58 minutes of totality, when Earth's shadow turns the Moon deep red. The next blood moon, visible across the Americas, Asia, Australia and the Pacific — and why it happens.
| Phase | Time UTC | What happens |
|---|---|---|
| Penumbra begins | 09:51 | Subtle dimming, hard to notice |
| Partial begins | 10:08 | A dark bite appears on the Moon |
| Totality begins | 11:04 | Moon fully red — the blood moon |
| Greatest eclipse | 11:33 | Deepest, reddest moment |
| Totality ends | 12:02 | Red fades, bright limb returns |
| Partial ends | 12:58 | Last shadow leaves the disk |
| Penumbra ends | 15:18 | Eclipse fully over |
Greatest eclipse (11:33 UTC) translates to: US Pacific 03:33 PST · US Eastern 06:33 EST · Tokyo 20:33 JST · Sydney 22:33 AEDT. For the Americas this is a pre-dawn event; for Asia and Australia, an evening one. The Moon must be above your local horizon.
During a total lunar eclipse the Earth sits directly between the Sun and the Moon, casting its shadow across the lunar surface. But the Moon doesn't vanish — it glows a deep coppery red. The reason is Earth's atmosphere.

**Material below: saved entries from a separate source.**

With HSE06, we obtain for Hf replacing Sr (Hf_Sr) in tetragonal SrRuO3 (I4/mcm) (sublattice concentration 1/8) (remark: doubtful: it includes the strain energy of another functional's geometry) a substitution energy of -1.2 eV.
Calculations on a neutral B interstitial in Ca2Au3Zn4Sn (P-4m2) (30-atom cell) with BEEF-vdW yield a D(E) averaged from about 0.4 eV below to about 0.4 eV above E_F of 0.398 states/eV per atom.
With LDA, we obtain for NbSe2Br2 (C2/m) (remark: doubtful) an effective mass of electrons of 0.58 m₀.
Calculations on Sn substituting for Si in BaCuAlSi2 (I-4m2) (1 in 10) with LDA (remark: doubtful: it includes the strain energy of another functional's geometry) yield a substitution energy of 0.1 eV.
Calculations on Sn replacing Bi (Sn_Bi) in Cu2BiO4 (C2/c) (sublattice concentration 1/4) with PBEsol (remark: doubtful: it relaxed to a cell whose proportions differ from the given one's by over 8%) yield a substitution energy of -0.8 eV.
Calculations on Sr replacing Ba (Sr_Ba) in BaLa2O4 (Fd-3m) (sublattice concentration 1/4) with DD-r²SCANH yield a computed largest spacing between adjacent energy levels near the Fermi level of 6.043 eV and a computed energy gap between occupied and unoccupied states of 6.043 eV.
With PBEsol, we obtain for N substituting for B (site 2 of 3) in HfFeB4 (Cmmm) (1 in 16) a D(E) averaged from about 0.4 eV below to about 0.4 eV above E_F of 0.372 states/eV per atom.
Calculations on Nb replacing W (Nb_W) in WMo2VTe8 (P-6m2) (sublattice concentration 1/4) with MACE-MPA-0 (machine-learned potential) (remark: doubtful: it includes the strain energy of another functional's geometry) yield a substitution energy of -0.9 eV.
Calculations on the neutral Al vacancy (V_Al) (8-fold site) in Y3Ru2Al9 (Immm) (28-atom supercell) with BLYP (remark: doubtful: the average over energy may be far from the value at the Fermi level itself, and can even change the other way) yield a D(E) averaged from about 0.4 eV below to about 0.4 eV above E_F of 0.533 states/eV per atom.
With HSE06, we obtain for a neutral Mn vacancy in NaMnCl3 (R-3) (30-atom cell) (remark: doubtful) a computed largest spacing between adjacent energy levels near the Fermi level of 1.575 eV.
Calculations on Ba2Ta5Nb3O12 (Fmmm) with SevenNet-l3i5 (machine-learned potential) yield a formation energy of -2.4 eV/atom.
With r²SCAN, we obtain for a neutral Al vacancy in Mg5PdAl (P4/mmm) (56-atom cell) an average outward relaxation of the first-neighbor shell around the defect of 0.041 Å and a largest atomic shift in the host crystal of 0.190 Å.
With HSE06, we obtain for a CdTiTeO6(11-20) slab (P312) (10.3 Å thick film) an IP of 8.6 eV.
With HSE06, we obtain for Lu2MoWN6 (R3) a mean atomic volume of 12 Å³ per atom.
Calculations on a pyrite-type SiN2(110) slab (4.7 Å thick film) with HSE06 yield a surface energy σ of 4.9 J/m^2.
Calculations on a Ba2Pt4InSn(10-10) slab (P-3m1) (8.0 Å thick film) with r²SCAN+SOC (remark: doubtful) yield a D(E) averaged from about 0.2 eV below to about 0.2 eV above E_F of 0.381 states/eV per atom.
With HSE06, we obtain for a KRhSe2(11-20) slab (P-3m1) (9.6 Å thick film) an electron affinity χ of 3.1 eV.
With PBEsol+DMFT, we obtain for PdCuSn (P4/nmm) a largest screened d-shell local moment in the paramagnetic phase of 0.014 Bohr magnetons, a highest instantaneous on-site magnetic moment of the d electrons of 0.676 Bohr magnetons and a quasiparticle mass renormalization of 1.008.
Calculations on S substituting for O (site 3 of 3) in KLaTi2O6 (Amm2) (1 in 24) with evGW@r²SCAN yield a computed largest spacing between adjacent energy levels near the Fermi level of 4.218 eV and a computed energy gap between occupied and unoccupied states of 4.218 eV.
With r²SCAN, we obtain for CoAu5In4 (Cm) a mean atomic volume of 20 Å³ per atom.
Calculations on Cd replacing Ca (Cd_Ca) in Ba2CaBiO6 (R-3) (sublattice concentration 1/4) with r²SCAN yield a substitution energy of 4.1 eV.
With r²SCAN+D4, we obtain for Ca3Zn4 (Immm) a D(E) averaged from about 0.4 eV below to about 0.4 eV above E_F of 0.644 states/eV per atom.
Calculations on Ca3PClBr2 (P4/mmm) with HSE06 yield a computed band gap E_g of 2.6 eV.
Calculations on BaSrBi2O5 (Pnma) with r²SCAN yield a mean atomic volume of 21 Å³ per atom.
With HSE06, we obtain for a Pt3Pd2(110) slab (I4/mmm) (3.9 Å thick film) a WF of 5.5 eV.
With PBEsol, we obtain for a (010)-cut slab of MnIr5 (thickness t ≈ 11 Å) a WF of 5.4 eV.
With WC, we obtain for a TiIr(010) slab (Cmcm) (12.2 Å thick film) (remark: doubtful: it includes the strain energy of another functional's geometry) a surface energy σ of 2.7 J/m^2.
Calculations on neutral Bi on the In site (Bi_In) (4-fold site) in Au2In2SnBi (R3m) (relative to the pure elements, supercell of 24 atoms) with HSE06 (remark: doubtful: it includes the strain energy of another functional's geometry) yield a formation enthalpy of 0.7 eV.
Calculations on Cd5Hg2Te7 (Cm) with HISS yield a computed largest spacing between adjacent energy levels near the Fermi level of 1.107 eV and a computed energy gap between occupied and unoccupied states of 1.107 eV.
Calculations on FeC6Sn2N6 (P-3) with LDA yield a computed band gap E_g of 3.4 eV.
Calculations on a WRh(110) slab (P4/mmm) (9.7 Å thick film) with MS-PBEl yield a WF of 4.5 eV.
With PBEsol, we obtain for Mo replacing Zr (Mo_Zr) in Zr2MnIr2NiAl2 (P-4m2) (sublattice concentration 1/8) a substitution energy of 1.4 eV.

Calculated properties

formula  symmetry  system  theory  remark  result  lab value
Co1 Ni1 Si6 Ti1  I4mm, tetragonal  +4.5% uniaxial strain along [100], other dimensions held  PBE  doubtful: the k-mesh, or the interpolation on it, may be too coarse  density of states within about 0.2 eV of the Fermi level 0.363 states/eV per atom  -
simple cubic elemental tin  -  at 0.5 GPa  LDA  -  density of states within about 0.4 eV of the Fermi level 0.550 states/eV per atom  -
Ba3NiRuO6  C2/c  -  PBE+U  -  energy of formation -2.30 eV/atom  -
S4 Se1 Te1 Zn6  P3m1, trigonal  -  Stillinger-Weber (force field)  -  volume 22.0 Å³/atom  -
Co1 Ni2 Si8 W1  P4mm, tetragonal  -  GFN1-xTB (tight binding)  doubtful: it relaxed to a cell whose proportions differ from the given one's by over 8%  volume 15.6 Å³/atom  -
Li3 P1 S3 Se1  Aem2, orthorhombic  -  LDA  -  hole mass (harmonic mean over directions) 1.200 m_e  -
MgZn2S3  Pmm2  -  HSE06@PBE  -  calculated band gap 3.43 eV  -
ordered Mg0.5Zn0.5O  P3m1, trigonal  -1% biaxial strain in the (0001) plane  PBE  -  lattice constant a 3.265 Å; lattice constant c 10.54 Å; density 4.155 g/cm³; mean distance to the nearest neighbour 1.988 Å; shortest distance from Zn to its first shell of neighbours 1.995 Å; longest distance from Zn to its first shell of neighbours 2.013 Å  -
zinc-blende silver monochloride  -  +2% uniaxial strain along [110]  RPBE  -  energy relative to the unstrained cell 0.299 meV/atom; uniaxial stress, positive in tension 0.266 GPa  -
Co3 Ge2 Si1 Ti3  P-6, hexagonal  -  SevenNet-0 (machine-learned potential)  -  elastic constant C44 65.52 GPa; Poisson's ratio (Hill average) 0.368; longitudinal speed of sound in a polycrystal 5.919 km/s; transverse speed of sound in a polycrystal 2.701 km/s; elastic Debye temperature 380.2 K  -
hexagonal-diamond germanium  -  +1.5% biaxial strain in the (0001) plane, other dimensions held  PBE  -  energy relative to the unstrained cell 4.628 meV/atom; mean in-plane stress, positive in tension 2.090 GPa  -
Eu1 Se4 Si1 Zn1  Ama2, orthorhombic  -1% biaxial strain in the (010) plane  LDA  -  lattice constant a 10.32 Å; lattice constant b 6.138 Å; lattice constant c 10.28 Å; density 5.725 g/cm³; mean distance to the nearest neighbour 2.416 Å; shortest distance from Si to its first shell of neighbours 2.289 Å  -
CaCl2-type platinic oxide  -  +2.4% biaxial strain in the (001) plane, other dimensions held  PBE  without LO-TO splitting  top optical phonon 617 cm-1  unstrained PtO2 (α, P-3m1): highest zone-centre phonon 560 cm⁻¹ (Eg, highest of Raman-active modes only, Raman scattering)
In3 O6 Sc1  R3, rhombohedral  -1.5% biaxial strain in the (0001) plane  PBE  -  energy relative to the unstrained cell 5.630 meV/atom; mean in-plane stress, positive in tension -4.607 GPa  -
Mo3 Re1 S4 Se4  P3m1, trigonal  -2.25% biaxial strain in the (0001) plane  r²SCAN+rVV10  -  density of states within about 0.4 eV of the Fermi level 0.199 states/eV per atom; spin polarisation near the Fermi level 42.78 %; largest spin moment on one atom 0.684 μB  -
Co3Ag  Pmmm  -  PW91  -  net moment 1.26 μB/atom  -
Ag1 P3  Pm-3m, cubic  -  PBEsol  doubtful  density of states within about 0.2 eV of the Fermi level 0.503 states/eV per atom; mean Fermi velocity 7.388 10⁵ m/s  -
B2 LaMg  -  -  MACE-MPA-0 (machine-learned potential)  -  volume 31.2 Å³/atom  volume 31.29 Å³/atom (diffraction)
ordered Si0.125Ge0.875  Pmm2, orthorhombic  +2.25% shear strain between [100] and [010]  r2SCAN  without LO-TO splitting  top optical phonon 397 cm-1  -
TaNbGe  P3m1  -  SCAN  -  density of states within about 0.2 eV of the Fermi level 0.462 states/eV per atom; mean Fermi velocity 5.266 10⁵ m/s  -
Al2 As2 In1 Sb1  Imm2, orthorhombic  -  MACE-MPA-0+D3(BJ) (machine-learned potential)  -  lowest optical phonon at the zone centre (negative if imaginary) 60.12 cm⁻¹  -
Pt2GeSi  Pmc21  -1.5% uniaxial strain along [010]  MACE-MPA-0 (machine-learned potential)  -  energy relative to the unstrained cell 1.561 meV/atom; uniaxial stress, positive in tension -2.033 GPa  -
Mo5 N6 Ta1  Cm, monoclinic  -  PBE  -  volume 10.3 Å³/atom  -
Zr3Si3N8  R3  +2.4% biaxial strain in the (0001) plane  PET-OMAD-S (machine-learned potential)  -  volume 12.1 Å³/atom  -
Al2 N1 P1  R3m, rhombohedral  -  PBE  without LO-TO splitting  top optical phonon 628 cm-1  -
Ca1 Hf2 O6 Pb1  P4/mmm, tetragonal  -  r2SCAN  doubtful: it includes the strain energy of another functional's geometry  energy of formation -3.21 eV/atom  -
ordered Ta0.5Nb0.5As0.5P0.5  Cm, monoclinic  +1.2% uniaxial strain along [010]  r2SCAN  -  volume 16.7 Å³/atom  -
Ta5V2C6Si  R3m  +2% biaxial strain in the (0001) plane  r2SCAN  -  strain normal to the (0001) plane -1.513 %  -
Mo1 N3 W2  I4/mmm, tetragonal  at 4 GPa  LDA  -  density of states within about 0.2 eV of the Fermi level 0.306 states/eV per atom  -
As1 Ce2 O2  I4/mmm, tetragonal  -  PBEsol  -  volume 17.8 Å³/atom  -
Ti3Mo2Cu5  P3m1  at 10 GPa  EAM (force field)  -  volume 13.9 Å³/atom  -
Ca1 Cr4 S8  R-3m, rhombohedral  spins alternating (10-10) planes  PBEsol  -  net moment 0.00 μB/atom  -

Sunlight grazing the edge of our planet is bent (refracted) into the shadow. Along the way, the atmosphere scatters away short blue wavelengths — the same physics that makes the sky blue and sunsets red — leaving only the long red and orange wavelengths to continue on and fall on the Moon. In a very real sense, the eclipsed Moon is lit by the combined light of every sunrise and sunset happening on Earth at that moment.
The exact shade — from bright orange to dark brick-red — depends on how much dust, cloud and volcanic ash is in the atmosphere. After major volcanic eruptions, blood moons can turn almost black.
A blood moon is completely safe to watch with the naked eye — no glasses, no filters. Unlike a solar eclipse, there is zero risk to your vision. Binoculars or a small telescope reveal the colour gradient across the lunar surface beautifully, but the unaided eye is enough. You don't need to be in a narrow path either: anyone on the night side of Earth facing the Moon sees the same event at the same instant.